Amazon Web Services Outage Explained: A Typo Took Down A Huge Part Of The Internet

Earlier this week, a four-hour outage that affected the cloud computing division of Amazon Web Services took down thousands of websites in the United States, showing how the cloud has become an integral part of the internet's infrastructure.

Dave Bartoletti, an analyst for Forrester, estimated that the outage affected as many as 100,000 websites, as AWS is currently the leading cloud provider. Amazon has since been able to fully recover from the outage, though the reason behind the incident was not yet revealed.

Amazon Explains AWS Outage

In a post uploaded on the Amazon Web Services page, Amazon both issued an apology and explained the reason for the outage.

Amazon claimed that while the Simple Storage Service, or S3, team was debugging an issue that caused the service's billing system to slow down, a team member executed a command that was intended to remove just a small number of servers from one of the subsystems of the S3 utilized for the billing process.

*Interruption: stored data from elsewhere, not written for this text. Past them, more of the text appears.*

ML-r2SCAN+rVV10 with HSE06 band edges gives Be vacancy in BeSiSb2 (Pna21) (in the growth that favours it most) (remark: further charges may be stable) a formation energy with Fermi level at valence band top (charge +2) of 2.66 eV.
ML-r2SCAN with HSE06 band edges gives Yb incorporated on the Mg sublattice in MgSiN2 (magnesium silicon nitride) (Pna21, #33) (optimal growth conditions for forming the defect) (remark: further charges may be stable) a formation energy with Fermi level at valence band top (charge +2) of -1.18 eV.
ML-r2SCAN+rVV10 with HSE06 band edges predicts that a missing O atom in InORbSe (Cc, #9) (optimal growth conditions for forming the defect) (remark: further charges may be stable) has a formation energy with Fermi level at valence band top (charge +2) of -1.06 eV.
ML-r2SCAN with HSE06 band edges gives N incorporated on the O sublattice in LiO2Pr (P21/c, #14) (optimal growth conditions for forming the defect) (remark: further charges may be stable) a formation energy with Fermi level at valence band top (charge +2) of -0.83 eV.
ML-r2SCAN with HSE06 band edges predicts that Mg on Lu's site in LuVO4 (C2/c) (in the growth that favours it most) (remark: further charges may be stable) has a formation energy with Fermi level at valence band top (charge +2) of 0.98 eV.
ML-r2SCAN with HSE06 band edges gives a missing N atom in Sr2NCl (strontium nitride chloride) (Fd-3m, #227) (optimal growth conditions for forming the defect) (remark: further charges may be stable) a formation energy with Fermi level at valence band top (charge +2) of -2.27 eV.
ML-r2SCAN with HSE06 band edges gives interstitial O in SnSi3O8 (P3221) (in the growth that favours it most) (remark: further charges may be stable) a formation energy with Fermi level at valence band top (charge +2) of 1.60 eV.
ML-r2SCAN with HSE06 band edges predicts that Sb on Nd's site in NdNiSb (F-43m) (in the growth that favours it most) (remark: further charges may be stable) has a formation energy with Fermi level at valence band top (charge +2) of 1.28 eV.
# Approximate values from a learned model for known or invented materials

Calculations on Cu(110) [Fm-3m] deposited on LaYO3(100) [Pnma] with ML-r2SCAN+rVV10 (remark: this method failed a lab check) yield an ideal work of separation (W_sep) of 1.46 J/m².
With ML-r2SCAN+rVV10, we obtain for TiN(100) [Fm-3m] deposited on Co(100) [Fm-3m] (remark: this method failed a lab check) an ideal work of separation (W_sep) of 2.51 J/m².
Estimates, from a fitted model

# ML-estimated microhardness [GPa]; ML-estimated polycrystalline bulk modulus [GPa]; ML-estimated formation enthalpy [eV/atom]; ML-estimated thermal conductivity [W/(m K)]; ML-estimated melting temperature [K]
Ba3GaB2N5 5.4 72 -1.06 2.08 1500
Ho2.25La0.75NbO7 8.5 140 -3.65 0.89 2300
Zr2HfIn [Fm-3m] 4.69 100 -0.30 17.0 1900
Ba2ErPO6 8.6 140 -3.39 2.88 2100
H0.46V0.94Ru0.06O2 8.5 130 -2.20 3.33 1400
TaNbVPtCo 8.4 240 -0.36 6.6 1800
As6Se7 0.481 14 -0.13 1.29 590
Os7Si3 13.5 330 -0.17 11.9 2200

compound & symmetry & functional & optical refractive index \\
\hline
Y$_{2}$OF$_{4}$ & R-3m & ML-HSE & 1.661 \\
V$_{2}$O$_{5}$ (vanadium oxide) & I-42m & ML-GGA-PBEsol & 2.40 \\
WTi(PO$_{4}$)$_{2}$F$_{2}$ & P-1 & ML-HSE & 1.82 \\
AgGaSiTe$_{4}$ & I-4 & ML-HSE & 2.95 \\
Hf$_{3}$Mg$_{4}$GeSe$_{8}$S$_{4}$ & Pm & ML-HSE & 2.51 \\
FrFe$_{2}$Cl$_{7}$ (francium iron chloride) & Aea2 & ML-HSE & 1.73 \\
Sm$_{6}$WO$_{12}$ (samarium tungsten oxide) & R-3 & ML-HSE06, of the electrons alone, at long wavelengths & 2.02 \\
SrAl$_{2}$(PO$_{4}$)$_{2}$F$_{2}$ & P2$_{1}$2$_{1}$2$_{1}$ & ML-r²SCAN & 1.603 \\
Sr3Mg2O2N2 & R-3m & ML-HSE06, of the electrons alone, at long wavelengths & 2.07 \\
SrSnTeO$_{6}$ & P-31c & ML-HSE & 1.77 \\
Sr$_{3}$CrSnGeO$_{9}$ & I4/m & ML-HSE & 2.13 \\
ZnAl2S4 & I-4 & ML-r2SCANh, of the electrons alone, at long wavelengths & 2.15 \\
Sr$_{2}$NF & R-3m & ML-HSE & 2.00 \\
MnCd$_{2}$In$_{2}$Se$_{2}$S$_{4}$ & I-42m & ML-r2SCAN and r2SCAN+rVV10 & 2.43 \\
SrS$_{2}$O$_{7}$ & P-1 & ML-r²SCAN & 1.445 \\
C$_{22}$H$_{46}$N$_{6}$S$_{2}$ & P-1 & ML-r²SCAN & 1.629 \\
Cd4OSe3 & P-43m & ML-HSE & 2.48 \\
PbZr$_{2}$GeO$_{8}$ & I-42m & ML-r²SCAN & 2.29 \\
Be$_{2}$SbN$_{3}$ & Pca2$_{1}$ & ML-r²SCAN & 2.39 \\
Be3CdO4 & Cmmm & ML-r2SCANh, of the electrons alone, at long wavelengths & 1.87 \\
Cs2C3Se3N3H & Cmcm & ML-r²SCAN & 1.81 \\
MgAl$_{4}$O$_{7}$ (magnesium aluminum oxide) & Pmn2$_{1}$ & ML-HSE & 1.542 \\
K$_{2}$NpBr$_{6}$ (potassium neptunium bromide) & P-31m & ML-HSE & 1.70 \\
RbRuTeO$_{6}$ & P312 & ML-HSE & 1.97 \\
Sr$_{5}$Nb$_{2}$O$_{10}$ (strontium niobium oxide) & Cmc2$_{1}$ & ML-r2SCANh, of the electrons alone, at long wavelengths & 1.92 \\
MgWO$_{4}$ (magnesium tungsten oxide) & P2/c & ML-r2SCAN and PBEsol & 2.11 \\
HfSiSn$_{2}$F$_{12}$ & C2/c & ML-HSE & 1.578 \\
Al4S8SeTe & P21/m, No. 11 & ML-HSE & 2.51 \\
LiCu$_{2}$ScB$_{2}$S$_{6}$ & P6$_{3}$/m & ML-HSE06, of the electrons alone, at long wavelengths & 2.31 \\
LaMn(SO$_{3}$)$_{2}$F & P-1 & ML-HSE & 1.70 \\
Ca$_{2}$SnS$_{4}$ (calcium tin sulfide) & Ama2 & ML-r2SCAN and r2SCAN+rVV10 & 2.26 \\
GaSnSbO$_{6}$ & P-31c & ML-HSE & 2.00 \\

Approximate values from a learned model for real and hypothetical materials (not first-principles results)

Calculations on K4LiMnH5O (R3m, #160) with ML-r2SCAN+U yield an estimated band gap E_g of 2.4 eV.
Pd7SnSe2 (No. 139) by ML-r2SCAN+rVV10, from the Fermi surface → mean plasma frequency 3.70 eV
Ta2Se contact to single-layer h-BN by ML-r2SCAN+rVV10 with HSE06 band edges (remark: this method failed a lab check) → electron barrier 2.65 eV
LaRu2(111) (Fd-3m)/CaZn2P2(0001) (P-3m1) interface by ML-r2SCAN+rVV10 (remark: this method failed a lab check) → work of separation 2.10 J/m²
Ca6In4BP9 (No. 2), substitutional C impurity at the P site by ML-r2SCAN with HSE06 band edges (remark: further charges may be stable) → transition level above valence band (0/-1) 0.10 eV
Properties predicted by machine learning for materials that may not exist:

[ML-r2SCAN+rVV10] a-C0.7Si0.25B0.05 (density 1.640 g/cm³) (remark: a learned potential made the glass): elastic modulus (E) = 101 GPa
[ML-r²SCAN] Ge4Rh3Ir in Pmm2: resistivity ρ at 300 K = 31 micro-ohm cm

However, as Amazon explains, "one of the inputs to the command was entered incorrectly," causing a bigger group of servers than intended to be removed. This resulted in a domino effect, as two of the servers supported important systems in the East Coast region, and to get them back up, a full restart was required.

Fully restarting these servers is not as simple as restarting a laptop though, which is why the outage lasted for a few hours. Amazon had to carry out a series of safety checks to make sure that no stored files were corrupted in the process, and it took the company specifically four hours and 17 minutes to get its systems running once again.

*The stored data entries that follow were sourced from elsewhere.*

Estimates from a network trained on simulations for possibly hypothetical materials (not calculations)

amorphous Zr0.53Hf0.28La0.19O1.1N0.54 was studied in ML-r2SCAN with HSE06's shift (remark: a learned potential made the glass; this method failed a lab check), where its predicted optical gap E_opt from Tauc extrapolation equals 3.38 eV.
amorphous La94K6 oxide was studied in ML-r2SCAN with HSE06's shift (remark: a learned potential made the glass; this method failed a lab check), where its predicted optical gap E_opt from Tauc extrapolation equals 4.77 eV.
a-S-Se-As-Sn (29 at.% Se, 25 at.% As and 14 at.% Sn, balance S) was studied in ML-r2SCAN with HSE06's shift (remark: a learned potential made the glass; this method failed a lab check), where its predicted optical gap E_opt from Tauc extrapolation equals 1.48 eV.
amorphous tantalum titanium niobium silicon oxide (Ti/(Ta+Ti+Nb+Si) = 0.2, Nb/(Ta+Ti+Nb+Si) = 0.12, Si/(Ta+Ti+Nb+Si) = 0.1) was studied in ML-r2SCAN with HSE06's shift (remark: a learned potential made the glass; this method failed a lab check), where its predicted optical gap E_opt from Tauc extrapolation equals 4.39 eV.
Within ML-r2SCAN with HSE06's shift, a-HfTeON (33.3 at.% Hf, 4.5 at.% Te, 34.8 at.% O and 27.3 at.% N) (remark: a learned potential made the glass; this method failed a lab check) is found to have a predicted optical gap E_opt from Tauc extrapolation of 3.13 eV.
Within ML-r2SCAN with HSE06's shift, amorphous silicon boron phosphorus oxide (B/(Si+B+P) = 0.32, P/(Si+B+P) = 0.07) (remark: a learned potential made the glass; this method failed a lab check) is found to have a predicted optical gap E_opt from Tauc extrapolation of 8.13 eV.
a-AlSiON (23.9 at.% Al, 15.9 at.% Si, 45.1 at.% O and 15 at.% N) was studied in ML-r2SCAN with HSE06's shift (remark: a learned potential made the glass; this method failed a lab check), where its predicted optical gap E_opt from Tauc extrapolation equals 5.36 eV.
Within ML-r2SCAN with HSE06's shift, a-ZrSe₉ (remark: a learned potential made the glass; this method failed a lab check) is found to have a predicted optical gap E_opt from Tauc extrapolation of 1.41 eV.
Within ML-r2SCAN with HSE06's shift, a-YMgON (37.2 at.% Y, 5.1 at.% Mg, 51.4 at.% O and 6.3 at.% N) (remark: a learned potential made the glass; this method failed a lab check) is found to have a predicted optical gap E_opt from Tauc extrapolation of 3.68 eV.
Within ML-r2SCAN with HSE06's shift, a-Se-Ge-S (42 at.% Ge and 15 at.% S, balance Se) (remark: a learned potential made the glass; this method failed a lab check) is found to have a predicted optical gap E_opt from Tauc extrapolation of 1.31 eV.
amorphous tin germanium phosphorus oxide (Sn₀.₈₁Ge₀.₁P₀.₀₉O₂.₀₄₅) was studied in ML-r2SCAN with HSE06's shift (remark: a learned potential made the glass; this method failed a lab check), where its predicted optical gap E_opt from Tauc extrapolation equals 2.53 eV.
Within ML-r2SCAN with HSE06's shift, a-SiAlBON (19.3 at.% Si, 12 at.% Al, 7.3 at.% B, 49.1 at.% O and 12.3 at.% N) (remark: a learned potential made the glass; this method failed a lab check) is found to have a predicted optical gap E_opt from Tauc extrapolation of 5.82 eV.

While the outage was happening, the S3 customers of Amazon were not the only ones being affected, as other cloud customers were also experiencing the shutdown because they also use Amazon's S3.

What Is Amazon Doing To Prevent Future Similar Incidents?

It is mind-boggling to know that a simple typo could cause a big part of the internet to crash. While Amazon was able to rectify the problem, it is still a cause of concern.

To make sure that no similar incidents happen in the future, Amazon said that it has modified the tool that the team member used to remove servers, as previously, the tool allowed too much capacity to be taken down too quickly, with just a single incorrectly entered command. The tool will now be removing capacity more slowly, with additional safeguards in place to prevent capacity from being taken down when it will be bringing subsystems below their minimum required levels.

Other Amazon Web Services News

Amazon Web Services made headlines last month for a different reason than a typo that caused a major shutdown, as it rolled out Chime and was said to be working on a productivity suite.

Chime, which can be used in Windows, Mac, Android, and iOS devices, is Amazon Web Services' own video conferencing and communication tool. The productivity suite that Amazon Web Services is working on, meanwhile is said to be powerful enough to rival Microsoft Office 365 and the Google G Suite.